In regard to the resection method of plane table survey, the term resector refers to the:

Q1. In regard to the resection method of plane table survey, the term ‘resector’ refers to the:

A. rays drawn from the known location of the station to the un-plotted location of the points
B. rays drawn from the un-plotted location of the station to the known location of the points
C. rays drawn from the known location of the station to the known location of the points
D. rays drawn from the un-plotted location of the station to the un-plotted location of the points
Correct Answer: B. rays drawn from the un-plotted location of the station to the known location of the points

📚 Detailed Explanation: The Resection Method & the Meaning of ‘Resector’

Resection is one of the four core methods of plane table surveying. Its purpose is to establish the position of an unknown instrument station on the drawing sheet by drawing lines of sight toward control points whose positions have already been plotted. The key term, resector, precisely defines those sighting rays.

Resection: Rays from Unknown Station p to Known Points a, b, c a (known, plotted) b (known, plotted) c (known, plotted) p (unknown station) Resector rays Known (plotted) Unknown

Fig 1: In resection, the plane table sits at unknown station p. Dashed rays (resectors) are drawn from p toward already-plotted known points a, b, c to fix p on the sheet.

Why Option B is Correct

The plane table is set up over a new ground station p whose position on the sheet is not yet known. The surveyor sights three visible, pre-plotted reference stations a, b, c and draws rays from the (currently unknown) instrument position toward those known plotted points. These lines are the resectors. After applying Lehmann’s rules or another orientation technique, the point where the resectors converge is the fixed position of p on the sheet.

Why the Other Options Are Wrong

Option Direction described What method this actually describes
A Known station → un-plotted points Radiation: from a known, plotted station you draw rays to unknown field features to locate them.
C Known station → known points Back-sighting between two already-plotted stations for orientation. No unknown position is being determined.
D Unknown station → unknown points Both ends are unplotted, so no reference exists to fix either. This does not correspond to any valid survey method.

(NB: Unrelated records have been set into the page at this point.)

Surrogate-model predictions

{"compound": "cubic Yb(110)/α-Co2Si(100) interface", "method": "surrogate r²SCAN+rVV10", "interfacial work of separation [J m-2]": 3.03}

Machine-learning estimates, not calculations

ML-predicted HSE06 run on cubic Sc2O3 [Ia-3], Cr_i interstitial next to a K atom at an interstitial site (remark: shallow levels aren't counted) finished: CBM-referenced depth of ε(0/-1) = 0.33 eV
surrogate HSE06 run on monoclinic HfO2, Mo_Hf substitutional defect in the first coordination shell of Mo substituting for Hf (remark: shallow levels aren't counted) finished: ε(-1/-2) measured down from the conduction band edge = 0.96 eV
ML-HSE06 run on α-Al2O3, extra, interstitial N atom beside Ca at an Al site (remark: shallow levels aren't counted) finished: transition level below conduction band (0/-1) = 4.72 eV
ML-estimated HSE06 run on β-Si3N4 [P63/m], La_Si substitution next to Si on the N site (remark: shallow levels aren't counted) finished: CBM-referenced depth of ε(+1/0) = 3.55 eV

Surrogate-model predictions

According to estimated HSE06, a single Sn atom replacing Al and the Sb-on-Al substitution side by side in α-Al2O3 (remark: shallow levels aren't counted) has a distance of the -1/-3 level below the conduction band of 0.88 eV.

Estimates for ideal, clean interfaces

| formula | theory | remark | W$_{sep}$ [J/m2] |
|---|---|---|---|
| P213 PdGa(100) on C2/m Ta2Te3(20-1) | ML-predicted r²SCAN+rVV10 | - | 0.83 |
| tetragonal Nb$_{3}$Si(100) on TaN(10-10) (P-6m2) | ML-predicted r²SCAN+rVV10 | - | 2.65 |
| cubic Pd$_{3}$Sn(110) on cubic OsSi(110) | ML-predicted r²SCAN+rVV10 | this method failed a lab check: work of separation | 3.61 |
| Fm-3m Cs2TeBr6(111) on R-3m CdCl2(0001) | ML-predicted r²SCAN+rVV10 | - | 0.2 |
| tetragonal HfH$_{2}$(101) on rock-salt PaAs(100) | ML-predicted r²SCAN+rVV10 | - | 1.81 |
| perovskite Ti$_{3}$AlN(110) on orthorhombic P$_{2}$O$_{5}$(100) | ML-predicted r²SCAN+rVV10 | this method failed a lab check: work of separation | 3.44 |
| Pm-3n Mo3Ge(110) on P-4m2 InGaAs2(100) [zincblende (110)] | ML-predicted r²SCAN+rVV10 | this method failed a lab check: work of separation | 2.96 |
| cubic LaCd(100) on cubic Laves phase HfMo$_{2}$(100) | ML-predicted r²SCAN+rVV10 | - | 3.56 |
| tetragonal Cs$_{2}$HgO$_{2}$(101) on cubic KZnF$_{3}$(100) | ML-predicted r²SCAN+rVV10 | - | 0.66 |
| Im-3m Li(100) on I4/mcm Fe2B(001) | ML-predicted r²SCAN+rVV10 | - | 2.93 |
| rutile RuO$_{2}$(100) on fcc Pb(111) | ML-predicted r²SCAN+rVV10 | - | 1.16 |
| I4/mmm In(110) on Pnma NiSi(001) | ML-predicted r²SCAN+rVV10 | - | 1.85 |
| TiSi$_{2}$(001) (Cmcm) on hexagonal Mg(0001) | ML-predicted r²SCAN+rVV10 | - | 1.79 |
| P63/mmc Ti2InN(0001) on Fm-3m K2Te(111) | ML-predicted r²SCAN+rVV10 | this method failed a lab check: work of separation | 0.67 |
| orthorhombic P(010) on cubic ZnSe(110) | ML-predicted r²SCAN+rVV10 | - | 0.23 |
| Im-3m Fe(110) on Fm-3m Li2Te(110) | ML-predicted r²SCAN+rVV10 | this method failed a lab check: work of separation | 1.1 |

Calculated results with some random noise added

We ran approximate HSE06 on a defect pair of the In vacancy and Zn on the Ga site (V_{In}–Zn_{Ga}) in InGaZnO4 [P2/m] (ordered alloy) (remark: Zn_Ga–v_In(0) can rearrange into a lower defect; the host may rearrange around Zn_Ga–v_In(0); Zn_Ga–v_In can rearrange into a lower defect; the host may rearrange around v_In(0)) and found that its binding energy (positive if they attract) (between neutral defects) is 0.83 eV.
Estimated by a model fitted to DFT

| Formula | Theory | Remark | Work of separation [J/m²] |
|---|---|---|---|
| Pm-3m LaZn(110) on P21/m ZrS3(001) | ML-estimated r²SCAN+rVV10 | this method failed a lab check: work of separation | 2.1 |
| Ta(110)/MoN(0001) (δ-MoN structure) stack | ML-estimated r²SCAN+rVV10 | this method has passed no lab check, and failed one on pairs that react | 5.5 |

Surrogate-model predictions

With ML-estimated r2SCAN+rVV10, we obtain for Pnnm FeSe2(001) covered by Pnma TlF3(010) a work per unit area to separate the interface into two free surfaces of 1.44 J m⁻². With ML-estimated r2SCAN+rVV10, we obtain for Pnma YF3(010) covered by Fddd InOF(101) a work per unit area to separate the interface into two free surfaces of 1.34 J m⁻². Calculations on P4/nmm LaOF(001) covered by Fd-3m LiGa(110) with ML-estimated r2SCAN+rVV10 (remark: this method failed a lab check: work of separation) yield a work per unit area to separate the interface into two free surfaces of 0.93 J m⁻². With ML-estimated r2SCAN+rVV10, we obtain for C2/c Cu6Sn5(001) on Fd-3m LiGa(111) a work per unit area to separate the interface into two free surfaces of 1.49 J m⁻².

Resection vs Intersection vs Radiation: Key Differences

Method Instrument station Target What is fixed
Resection Unknown (to be located) Known, plotted points Position of instrument station
Intersection Known, plotted Unknown field feature Position of target feature
Radiation Known, plotted Multiple unknown details Positions of many field features

Key Concepts for Students

  • Resectors go from unknown to known: The prefix “re-” means “back.” Rays go from the new unlocated station back toward reference points already on the map. This is the opposite of the radiation method where rays go outward from a known station to unknown features.
  • Resection solves the “where am I?” problem: You stand at a new station, you can see known landmarks, and you need to plot your position. Resectors from three known points converge to fix your location. Using only two gives a fix but no check; three rays provide both a fix and an error triangle for quality control.
  • Common exam trap — direction of rays: Questions often swap “known station” and “un-plotted station” deliberately. Always ask: which end is the instrument? In resection, the instrument is at the unknown end, so rays go from unknown to known — Option B.